Speaking during a recent press conference, Vice President Dr. Bharrat Jagdeo said the decision was made during Thursday’s Cabinet meeting.

He told reporters that the Government continues to invest in the sugar industry, which was shut down under the previous administration, placing more than 7,000 sugar workers and their families on the breadline.

Last month, President Dr. Mohamed Irfaan Ali announced the eight percent across-the-board retroactive increase to public servants, teachers, members of the disciplined services, constitutional officeholders, as well as government pensioners.

Adjustments to the salaries of junior ranks of the Police Force, Prison Service, and Fire Service were also announced.

These commitments by the Government fall against the backdrop of a number of other measures implemented since its assumption to office in August 2020, with the aim of improving disposable incomes for public sector employees and Guyanese at large.

These include the payment of a seven percent across-the-board increase in 2021; the restoration of one-month tax-free year-end bonuses to the disciplined services totaling more than GUY$1 billion per annum; an increase of 40 percent in the monthly old-age pension from $20,500 to $28,000, providing a total pension payout of more than $21 billion to senior citizens; an increase of 55 percent in public assistance payments from $9,000 to $14,000 monthly, which provided a total of more than $3 billion in annual income support to the beneficiaries of the program, among other interventions.

□ □ □ □ □

WHAT YOU HAVE TO DO: According to the text on pay increases in Guyana, at which meeting was the decision made that Vice President Dr. Bharrat Jagdeo spoke about at a press conference?

MATERIAL SHOWN:
□ □ □ □ □

{"compound": "the aqueous equilibrium C3H6NO3⁻ ⇌ C3H5NO3²⁻ + H⁺", "system": "ligand, in any protonation state: L-serinate", "method": "LC-ωPBE-D3(BJ)/SMD//B3LYP-D4 with no outer waters and a literature proton hydration energy", "remark": "the same calculation in ωB97M-V/SMD missed its lab check; the method's mean absolute error on like measurements is 3.8 log units", "acid dissociation exponent at 25 °C": 26.8}
{"compound": "aqueous equilibrium [Zr(H2O)8]⁴⁺ ⇌ [Zr(OH)(H2O)6]³⁺ + H2O + H⁺", "method": "r²SCAN-D4/SMD//B3LYP-D4 with 12 explicit outer waters", "remark": "the same calculation in ωB97M-V/SMD missed its lab check; the method's mean absolute error on like measurements is 2.6 log units; a structure keeps a stray imaginary mode", "acid dissociation exponent at 25 °C": -3.3}
{"compound": "aqueous equilibrium [In(C10H12N2O8)(H2O)2]⁻ ⇌ [In(C10H12N2O8)(OH)]²⁻ + H2O + H⁺", "system": "ligand, in any protonation state: ethylenediaminetetraacetate", "method": "r²SCAN-D4/SMD//B3LYP-D4 with 12 explicit outer waters", "remark": "the same calculation in ωB97M-V/SMD missed its lab check; the method's mean absolute error on like measurements is 2.6 log units", "acid dissociation exponent at 25 °C": 5.3}
{"compound": "reaction [PdCl2(H2O)2](aq) ⇌ [PdCl2(OH)(H2O)]⁻(aq) + H⁺(aq)", "method": "PBE0-D3(BJ)/SMD//B3LYP-D4 with no outer waters and a literature proton hydration energy", "remark": "the same calculation in ωB97M-V/SMD missed its lab check; the method's mean absolute error on like measurements is 4.1 log units", "acid dissociation exponent at 25 °C": 7.5}
{"compound": "[CoCl2(H2O)4] = [CoCl2(OH)(H2O)2]⁻ + H2O + H⁺ in water", "method": "ωB97M-V/C-PCM//B3LYP-D4 with no outer waters and a literature proton hydration energy", "remark": "the same calculation in ωB97M-V/SMD missed its lab check", "acid dissociation exponent at 25 °C": 10.7}
{"compound": "aqueous-phase deprotonation [La(OH)(H2O)7]²⁺ → [La(OH)2(H2O)5]⁺ + H⁺ + H2O", "method": "PBE0-D3(BJ)/SMD//B3LYP-D4 with no outer waters and a literature proton hydration energy", "remark": "the same calculation in ωB97M-V/SMD missed its lab check; the method's mean absolute error on like measurements is 4.1 log units", "acid dissociation exponent at 25 °C": 13.9}
{"compound": "proton dissociation step [Al(C2HO4)(H2O)4]^2+ <=> [Al(C2O4)(H2O)4]^+ + H^+ in water", "system": "ligand, in any protonation state: oxalate", "method": "r²SCAN-D4/SMD//B3LYP-D4 with no outer waters and a literature proton hydration energy", "remark": "the same calculation in ωB97M-V/SMD missed its lab check; the method's mean absolute error on like measurements is 4.0 log units", "acid dissociation exponent at 25 °C": -7.5}
{"compound": "H⁺ dissociation from C9H8NO⁺ (the conjugate acid of C9H7NO) in aqueous medium", "system": "ligand, in any protonation state: 8-hydroxyquinolinate", "method": "PBE0-D3(BJ)/SMD//B3LYP-D4 with no outer waters and a literature proton hydration energy", "remark": "the same calculation in ωB97M-V/SMD missed its lab check; the method's mean absolute error on like measurements is 3.8 log units", "acid dissociation exponent at 25 °C": 4.3}
{"compound": "ionization of neutral MoO2Cl(OH)(H2O)2 in water yielding the MoO3Cl⁻ anion, H⁺ and 2 H2O", "method": "ωB97M-V/C-PCM//B3LYP-D4 with no outer waters and a literature proton hydration energy", "remark": "the same calculation in ωB97M-V/SMD missed its lab check", "acid dissociation exponent at 25 °C": -3.2}
{"compound": "H⁺ release from aqueous [Co(OH)(H2O)5]⁺ to form dissolved [Co(OH)2(H2O)4]", "method": "r²SCAN-D4/SMD//B3LYP-D4 with no outer waters and a literature proton hydration energy", "remark": "the same calculation in ωB97M-V/SMD missed its lab check; the method's mean absolute error on like measurements is 4.0 log units", "acid dissociation exponent at 25 °C": 12.7}
{"compound": "proton dissociation step [CeCl(H2O)7]^3+ <=> [CeCl(OH)(H2O)6]^2+ + H^+ in water", "method": "ωB97M-V/SMD//B3LYP-D4 with 12 explicit outer waters", "remark": "this method missed its lab check; the method's mean absolute error on like measurements is 1.6 log units", "acid dissociation exponent at 25 °C": 0.3, "standard Gibbs free energy change for the reaction at 25 °C [kJ/mol]": 1.7}
{"compound": "acid dissociation [CoF3(H2O)3]⁻ ⇌ [CoF3(OH)(H2O)2]²⁻ + H⁺ in aqueous solution", "method": "ωB97M-V/SMD//B3LYP-D4 with 12 explicit outer waters", "remark": "this method missed its lab check; the method's mean absolute error on like measurements is 1.6 log units", "acid dissociation exponent at 25 °C": 16.2, "standard Gibbs free energy change for the reaction at 25 °C [kJ/mol]": 92.7}
{"compound": "the aqueous equilibrium [Ru(OH)2(H2O)4]⁺ ⇌ [Ru(OH)3(H2O)3] + H⁺", "method": "r²SCAN-D4/SMD//B3LYP-D4 with 12 explicit outer waters", "remark": "the same calculation in ωB97M-V/SMD missed its lab check; the method's mean absolute error on like measurements is 2.6 log units", "acid dissociation exponent at 25 °C": 6.6}
{"compound": "H⁺ release from aqueous [Mn(H2PO4)(H2O)5]⁺ to form dissolved [Mn(HPO4)(H2O)5]", "system": "ligand, in any protonation state: phosphate", "method": "ωB97M-V/C-PCM//B3LYP-D4 with no outer waters and a literature proton hydration energy", "remark": "the same calculation in ωB97M-V/SMD missed its lab check", "acid dissociation exponent at 25 °C": 6.4}
{"compound": "dissociation of [Pb(C2H3N3)(H2O)5]²⁺ into [Pb(C2H2N3)(H2O)3]⁺, H⁺ and 2 H2O in water", "system": "ligand, in any protonation state: 1,2,4-triazole", "method": "DLPNO-CCSD(T)/CBS//B3LYP-D4 plus ωB97M-V/SMD solvation with no outer waters and a literature proton hydration energy", "remark": "the same calculation in ωB97M-V/SMD missed its lab check; the method's mean absolute error on like measurements is 4.4 log units", "acid dissociation exponent at 25 °C": 3.3}
{"compound": "proton dissociation step [Al(H2O)6]^3+ <=> [Al(OH)(H2O)5]^2+ + H^+ in water", "method": "r²SCAN-D4/SMD//B3LYP-D4 with 12 explicit outer waters", "remark": "the same calculation in ωB97M-V/SMD missed its lab check; the method's mean absolute error on like measurements is 2.6 log units", "acid dissociation exponent at 25 °C": 1.9}
{"compound": "proton dissociation step [Ga(NH3)(H2O)5]^3+ <=> [Ga(NH3)(OH)(H2O)4]^2+ + H^+ in water", "method": "ωB97M-V/SMD//B3LYP-D4 with 12 explicit outer waters", "remark": "this method missed its lab check; the method's mean absolute error on like measurements is 1.6 log units", "acid dissociation exponent at 25 °C": 2.9, "standard Gibbs free energy change for the reaction at 25 °C [kJ/mol]": 16.4}
{"compound": "the aqueous equilibrium [Hf(C2H3O2)(OH)3(H2O)3] ⇌ [Hf(C2H3O2)(OH)4(H2O)]⁻ + H2O + H⁺", "system": "ligand, in any protonation state: acetate", "method": "PBE0-D3(BJ)/SMD//B3LYP-D4 with 12 explicit outer waters", "remark": "the same calculation in ωB97M-V/SMD missed its lab check; the method's mean absolute error on like measurements is 2.2 log units", "acid dissociation exponent at 25 °C": 3.6}
{"compound": "reaction [Co(C4H4O6)(H2O)3](aq) ⇌ [Co(C4H3O6)(H2O)3]⁻(aq) + H⁺(aq)", "system": "ligand, in any protonation state: L-tartrate", "method": "ωB97M-V/SMD//B3LYP-D4 with no outer waters and a literature proton hydration energy", "remark": "this method missed its lab check; the method's mean absolute error on like measurements is 4.1 log units", "acid dissociation exponent at 25 °C": 10.6, "standard Gibbs free energy change for the reaction at 25 °C [kJ/mol]": 60.7}
{"compound": "reaction [RuF(OH)3(H2O)2](aq) ⇌ [RuF(OH)4(H2O)]⁻(aq) + H⁺(aq)", "method": "PBE0-D3(BJ)/SMD//B3LYP-D4 with no outer waters and a literature proton hydration energy", "remark": "the same calculation in ωB97M-V/SMD missed its lab check; the method's mean absolute error on like measurements is 4.1 log units", "acid dissociation exponent at 25 °C": 8.1}
{"compound": "the aqueous equilibrium C2H7O7P2⁻ ⇌ C2H6O7P2²⁻ + H⁺", "system": "ligand, in any protonation state: 1-hydroxyethane-1,1-diphosphonate", "method": "r²SCAN-D4/SMD//B3LYP-D4 with no outer waters and a literature proton hydration energy", "remark": "the same calculation in ωB97M-V/SMD missed its lab check; the method's mean absolute error on like measurements is 3.4 log units", "acid dissociation exponent at 25 °C": 6.9}
{"compound": "the aqueous equilibrium [Co(C2H8N2)(H2O)4]²⁺ ⇌ [Co(C2H8N2)(OH)(H2O)2]⁺ + H2O + H⁺", "system": "ligand, in any protonation state: ethylenediamine", "method": "PBE0-D3(BJ)/SMD//B3LYP-D4 with no outer waters and a literature proton hydration energy", "remark": "the same calculation in ωB97M-V/SMD missed its lab check; the method's mean absolute error on like measurements is 4.1 log units", "acid dissociation exponent at 25 °C": 11.9}
{"compound": "proton dissociation step [Ru(NH3)(H2O)5]^3+ <=> [Ru(NH3)(OH)(H2O)4]^2+ + H^+ in water", "method": "ωB97M-V/SMD//B3LYP-D4 with no outer waters and a literature proton hydration energy", "remark": "this method missed its lab check; the method's mean absolute error on like measurements is 4.1 log units", "acid dissociation exponent at 25 °C": -6.8, "standard Gibbs free energy change for the reaction at 25 °C [kJ/mol]": -38.6}
{"compound": "loss of H⁺ and H2O from [Ga(C6H6O7)(H2O)4]⁺ to give [Ga(C6H5O7)(H2O)3] in water", "system": "ligand, in any protonation state: citrate", "method": "ωB97M-V/C-PCM//B3LYP-D4 with no outer waters and a literature proton hydration energy", "remark": "the same calculation in ωB97M-V/SMD missed its lab check", "acid dissociation exponent at 25 °C": -3.4}
{"compound": "acid dissociation [AsO2(OH)2]⁻ ⇌ [AsO3(OH)]²⁻ + H⁺ in aqueous solution", "method": "DLPNO-CCSD(T)/CBS//B3LYP-D4 plus ωB97M-V/SMD solvation with no outer waters and a literature proton hydration energy", "remark": "the same calculation in ωB97M-V/SMD missed its lab check; the method's mean absolute error on like measurements is 4.4 log units", "acid dissociation exponent at 25 °C": 14.5}
{"compound": "aqueous-phase deprotonation [Cu(C2H7NO)(H2O)4]²⁺ → [Cu(C2H7NO)(OH)(H2O)2]⁺ + H⁺ + H2O", "system": "ligand, in any protonation state: ethanolamine", "method": "r²SCAN-D4/SMD//B3LYP-D4 with no outer waters and a literature proton hydration energy", "remark": "the same calculation in ωB97M-V/SMD missed its lab check; the method's mean absolute error on like measurements is 4.0 log units", "acid dissociation exponent at 25 °C": 5.9}
{"compound": "reaction [Sc(OH)3(H2O)3](aq) ⇌ [Sc(OH)4(H2O)2]⁻(aq) + H⁺(aq)", "method": "ωB97M-V/SMD//B3LYP-D4 with 12 explicit outer waters", "remark": "this method missed its lab check; the method's mean absolute error on like measurements is 1.6 log units", "acid dissociation exponent at 25 °C": 10.3, "standard Gibbs free energy change for the reaction at 25 °C [kJ/mol]": 58.8}
{"compound": "proton dissociation step [Fe(C6H5O2)(H2O)4]^2+ <=> [Fe(C6H4O2)(H2O)4]^+ + H^+ in water", "system": "ligand, in any protonation state: catecholate", "method": "PBE0-D3(BJ)/SMD//B3LYP-D4 with 12 explicit outer waters", "remark": "the same calculation in ωB97M-V/SMD missed its lab check; the method's mean absolute error on like measurements is 2.2 log units; a ligand is largely a radical, so the oxidation state is only formal", "acid dissociation exponent at 25 °C": -4.5}
{"compound": "aqueous equilibrium [Ce(NH3)(H2O)8]³⁺ ⇌ [Ce(NH3)(OH)(H2O)6]²⁺ + H2O + H⁺", "method": "ωB97M-V/C-PCM//B3LYP-D4 with no outer waters and a literature proton hydration energy", "remark": "the same calculation in ωB97M-V/SMD missed its lab check", "acid dissociation exponent at 25 °C": 1.6}
{"compound": "the aqueous equilibrium [Pd(NH2OH)(H2O)3]²⁺ ⇌ [Pd(NH2OH)(OH)(H2O)2]⁺ + H⁺", "system": "ligand, in any protonation state: hydroxylamine", "method": "r²SCAN-D4/SMD//B3LYP-D4 with 12 explicit outer waters", "remark": "the same calculation in ωB97M-V/SMD missed its lab check; the method's mean absolute error on like measurements is 2.6 log units; a structure keeps a stray imaginary mode", "acid dissociation exponent at 25 °C": 1.9}
{"compound": "the aqueous equilibrium [VO3(OH)]²⁻ ⇌ [VO4]³⁻ + H⁺", "method": "ωB97M-V/C-PCM//B3LYP-D4 with no outer waters and a literature proton hydration energy", "remark": "the same calculation in ωB97M-V/SMD missed its lab check", "acid dissociation exponent at 25 °C": 34.3}
{"compound": "the aqueous equilibrium [Ni(C6H5N3)(H2O)5]²⁺ ⇌ [Ni(C6H4N3)(H2O)5]⁺ + H⁺", "system": "ligand, in any protonation state: benzotriazole", "method": "PBE0-D3(BJ)/SMD//B3LYP-D4 with no outer waters and a literature proton hydration energy", "remark": "the same calculation in ωB97M-V/SMD missed its lab check; the method's mean absolute error on like measurements is 4.1 log units", "acid dissociation exponent at 25 °C": 7.2}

□ □ □ □ □

PROBLEM SOLUTION: Thursday's Cabinet meeting.